### Directions
In the passage on electron drift velocity, why must electrons pick up additional energy when they move from negative-velocity states to positive-velocity states?

### Supplied passage
════════
Note that the elec­trons must pick up a bit of ad­di­tional en­ergy when they are moved from states with neg­a­tive ve­loc­ity to states with pos­i­tive ve­loc­ity. That is be­cause the Pauli ex­clu­sion prin­ci­ple for­bids the elec­trons from en­ter­ing the lower en­ergy states of pos­i­tive ve­loc­ity that are al­ready filled with elec­trons.

How­ever, the re­quired en­ergy is small. You might just briefly turn on an ex­ter­nal volt­age source to pro­duce an elec­tric field that gets the elec­trons mov­ing. Then you can turn off the volt­age source again, be­cause once set into mo­tion, the non­in­ter­act­ing elec­trons will keep mov­ing for­ever.

In phys­i­cal terms, it is not re­ally that just a few elec­trons make a big ve­loc­ity change from neg­a­tive to pos­i­tive due to the ap­plied volt­age. In quan­tum me­chan­ics elec­trons are com­pletely in­dis­tin­guish­able, and all the elec­trons are in­volved equally in the changes of state. It is bet­ter to say that all elec­trons ac­quire a small ad­di­tional drift ve­loc­ity $\Delta{v}^{\rm {p}}_x$ in the pos­i­tive $x$-​di­rec­tion. In terms of the wave num­ber space fig­ure 6.17, this shifts the en­tire sphere of oc­cu­pied states a bit to­wards the right, be­cause ve­loc­ity is pro­por­tional to wave num­ber for a free-elec­tron gas.
════════
### Available data
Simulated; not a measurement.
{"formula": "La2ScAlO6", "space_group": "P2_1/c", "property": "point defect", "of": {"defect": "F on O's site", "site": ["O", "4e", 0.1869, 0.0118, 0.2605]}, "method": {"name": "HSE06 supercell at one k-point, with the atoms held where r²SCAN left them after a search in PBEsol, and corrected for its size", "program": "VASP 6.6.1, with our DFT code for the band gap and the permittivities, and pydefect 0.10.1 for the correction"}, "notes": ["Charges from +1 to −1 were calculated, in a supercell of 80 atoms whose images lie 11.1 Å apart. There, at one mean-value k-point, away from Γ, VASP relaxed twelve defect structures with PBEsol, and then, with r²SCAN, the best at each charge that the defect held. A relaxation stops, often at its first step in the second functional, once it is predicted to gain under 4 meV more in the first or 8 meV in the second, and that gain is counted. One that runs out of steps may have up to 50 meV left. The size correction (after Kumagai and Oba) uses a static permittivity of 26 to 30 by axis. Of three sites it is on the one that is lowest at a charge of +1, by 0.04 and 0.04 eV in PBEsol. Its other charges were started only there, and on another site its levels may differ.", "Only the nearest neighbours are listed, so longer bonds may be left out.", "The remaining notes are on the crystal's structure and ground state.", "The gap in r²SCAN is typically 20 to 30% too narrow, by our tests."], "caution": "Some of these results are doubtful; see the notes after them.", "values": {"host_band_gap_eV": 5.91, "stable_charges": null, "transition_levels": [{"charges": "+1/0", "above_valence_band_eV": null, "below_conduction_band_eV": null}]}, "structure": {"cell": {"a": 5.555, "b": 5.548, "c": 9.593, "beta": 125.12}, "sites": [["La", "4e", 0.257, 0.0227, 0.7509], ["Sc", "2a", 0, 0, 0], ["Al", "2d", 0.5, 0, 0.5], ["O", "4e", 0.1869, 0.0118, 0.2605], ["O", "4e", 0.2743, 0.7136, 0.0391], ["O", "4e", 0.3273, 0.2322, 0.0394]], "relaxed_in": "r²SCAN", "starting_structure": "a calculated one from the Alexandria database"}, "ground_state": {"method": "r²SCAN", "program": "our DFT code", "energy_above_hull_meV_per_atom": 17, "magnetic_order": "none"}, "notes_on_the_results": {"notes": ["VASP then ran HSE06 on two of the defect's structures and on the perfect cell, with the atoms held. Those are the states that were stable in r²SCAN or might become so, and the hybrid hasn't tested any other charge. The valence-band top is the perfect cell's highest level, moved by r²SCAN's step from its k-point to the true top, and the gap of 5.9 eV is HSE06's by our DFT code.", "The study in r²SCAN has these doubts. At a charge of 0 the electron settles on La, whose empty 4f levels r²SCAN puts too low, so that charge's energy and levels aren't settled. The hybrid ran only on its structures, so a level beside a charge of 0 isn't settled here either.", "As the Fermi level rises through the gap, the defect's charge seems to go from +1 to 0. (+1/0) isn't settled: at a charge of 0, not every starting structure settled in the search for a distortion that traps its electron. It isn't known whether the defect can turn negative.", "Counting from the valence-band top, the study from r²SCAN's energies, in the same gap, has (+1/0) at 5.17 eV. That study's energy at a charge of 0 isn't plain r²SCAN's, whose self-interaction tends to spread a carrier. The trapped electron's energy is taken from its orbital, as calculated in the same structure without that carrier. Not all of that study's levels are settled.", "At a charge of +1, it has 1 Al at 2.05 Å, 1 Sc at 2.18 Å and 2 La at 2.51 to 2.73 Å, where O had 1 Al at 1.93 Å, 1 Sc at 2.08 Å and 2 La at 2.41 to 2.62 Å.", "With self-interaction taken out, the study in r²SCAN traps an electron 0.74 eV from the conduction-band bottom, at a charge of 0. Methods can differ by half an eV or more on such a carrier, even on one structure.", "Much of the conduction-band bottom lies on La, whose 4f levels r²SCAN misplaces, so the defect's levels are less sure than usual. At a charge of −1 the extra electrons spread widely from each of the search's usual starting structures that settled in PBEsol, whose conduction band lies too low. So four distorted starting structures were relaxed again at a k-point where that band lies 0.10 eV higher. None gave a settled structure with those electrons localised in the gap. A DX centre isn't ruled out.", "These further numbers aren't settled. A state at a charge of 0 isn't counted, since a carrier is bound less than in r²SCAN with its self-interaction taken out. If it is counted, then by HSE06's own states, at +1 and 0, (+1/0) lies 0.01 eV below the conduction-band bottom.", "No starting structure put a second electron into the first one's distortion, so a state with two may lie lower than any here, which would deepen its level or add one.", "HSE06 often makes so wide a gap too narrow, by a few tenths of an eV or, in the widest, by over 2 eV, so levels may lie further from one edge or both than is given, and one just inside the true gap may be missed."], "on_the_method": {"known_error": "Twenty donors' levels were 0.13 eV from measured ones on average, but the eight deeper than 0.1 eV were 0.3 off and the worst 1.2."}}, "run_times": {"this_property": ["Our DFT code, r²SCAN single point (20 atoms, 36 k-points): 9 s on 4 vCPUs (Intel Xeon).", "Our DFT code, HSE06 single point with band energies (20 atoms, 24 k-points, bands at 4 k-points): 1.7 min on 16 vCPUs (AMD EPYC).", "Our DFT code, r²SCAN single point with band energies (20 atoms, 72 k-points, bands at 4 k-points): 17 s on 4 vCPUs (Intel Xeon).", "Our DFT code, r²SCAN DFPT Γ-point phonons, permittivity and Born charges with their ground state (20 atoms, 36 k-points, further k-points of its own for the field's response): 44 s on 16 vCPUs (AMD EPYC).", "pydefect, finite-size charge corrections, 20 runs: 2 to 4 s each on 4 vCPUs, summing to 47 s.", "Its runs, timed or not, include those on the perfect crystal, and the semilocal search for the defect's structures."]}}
════════
### Output below
The Pauli exclusion principle forbids them from entering the lower-energy positive-velocity states, which are already filled with electrons.